I did not regard the verdict as a vindication of the legal system or evidence that a black man could get a fair trial in a white man’s court. It was the right verdict and a just one, but it was largely as a result of a superior defense team and the fair-mindedness of the panel of these particular judges.
In planning the direction and form that MK would take, we considered four types of violent activities: sabotage, guerrilla warfare, terrorism, and open revolution. For a small and fledgling army, open revolution was inconceivable. Terrorism inevitably reflected poorly on those who used it, undermining any public support it might otherwise garner. Guerrilla warfare was a possibility, but since the ANC had been reluctant to embrace violence at all, it made sense to start with the form of violence that inflicted the least harm against individuals: sabotage.
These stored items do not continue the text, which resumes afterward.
Calculated properties

| formula | symmetry | system | measured | functional | remark | result |
|---|---|---|---|---|---|---|
| Cs₂Rb₂IBr₃ | Cm, No. 8 | - | - | HSE06 | - | theoretical band gap 4.78 eV |
| RhCuAl6 | Cmmm | - | - | r2SCAN | - | electron-phonon coupling constant λ 0.456; electrons' mean free path at 300 K 11.07 nm |
| Ca₄Mg₂Te₅S | C2/m, No. 12 | - | - | HSE06 | - | theoretical band gap 2.56 eV |
| Pt₆InGe | P4/mmm, No. 123 | - | - | HSE06 | without LO-TO splitting | highest zone-center phonon 192 cm-1 |
| PbGe₂Si₂ | Imm2, No. 44 | - | - | r2SCAN | - | volume 24.7 Å³/atom |
| delafossite AgInO₂ | - | biaxial ε∥ = -0.8%, (112̄0) plane | unstrained AgInO2 (3-layer polytype, R-3m): smallest direct gap 3.0 eV (powder, diffuse reflectance) | WC | - | theoretical smallest direct gap 1.059 eV |
| RbCdLaF₆ | P312, No. 149 | - | - | r2SCAN+D3(BJ)-ATM | doubtful | hole mass (harmonic mean over directions) 6.550 m_e |
| Ga₃AlP₂Sb₂ | Cmm2, No. 35 | - | - | r2SCAN | - | hole mass (harmonic mean over directions) 0.168 m_e |
| SiP | R3m, No. 160 | ε_[11̄00] = +1%, uniaxial | unstrained SiP (Cmc21): volume 20.64 Å³/atom (293 K, diffraction) | rev-vdW-DF2 | - | volume 20.6 Å³/atom |
| YHBrI | P63mc | -2% uniaxial strain along [0001] | - | HSE06+D3 | - | lattice constant a 3.902 Å; lattice constant c 14.79 Å; density 5.054 g/cm³; mean distance to the nearest neighbour 2.624 Å; shortest distance from Y to its first shell of neighbours 2.253 Å; longest distance from Y to its first shell of neighbours 2.253 Å |
| Mn3Co4Ge | I4/mmm | - | - | HSE06 | doubtful | formation energy -0.15 eV/atom |
| Cu₂HgSnS₂Te₂ | Fmm2, No. 42 | - | - | PBEsol | - | density of states within about 0.4 eV of the Fermi level 0.193 states/eV per atom; highest zone-centre vibration of the computed cell 282.9 cm⁻¹ |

Simulation summary

Formula  Space group  System  Functional  Result
Pd<sub>2</sub>Co<sub>5</sub>  C2/m  (001) facet, 15.1 Å film  DFT (PBEsol)  surface energy 2.05 J/m^2
Al<sub>2</sub>SiSe  I-42d  (110) facet, 4.0 Å film  r2SCAN+D3(BJ)  VBM depth below vacuum 5.44 eV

The High Organ was the source of some controversy because of its ethnic composition: all four permanent members were from Xhosa backgrounds. This was a matter of coincidence rather than design; the senior ANC leadership on the island, the only four to have served on the National Executive Committee, happened to be Xhosa. It would not have been proper to take a less senior comrade and put him on the High Organ simply because he was not a Xhosa. But the fact that the High Organ was Xhosa-dominated disturbed me because it seemed to reinforce the mistaken perception that we were a Xhosa organization.
Despite his seemingly progressive actions, Mr. de Klerk was by no means the great emancipator. He was a gradualist, a careful pragmatist. He did not make any of his reforms with the intention of putting himself out of power. He made them for precisely the opposite reason: to ensure power for the Afrikaner in a new dispensation. He was not yet prepared to negotiate the end of white rule.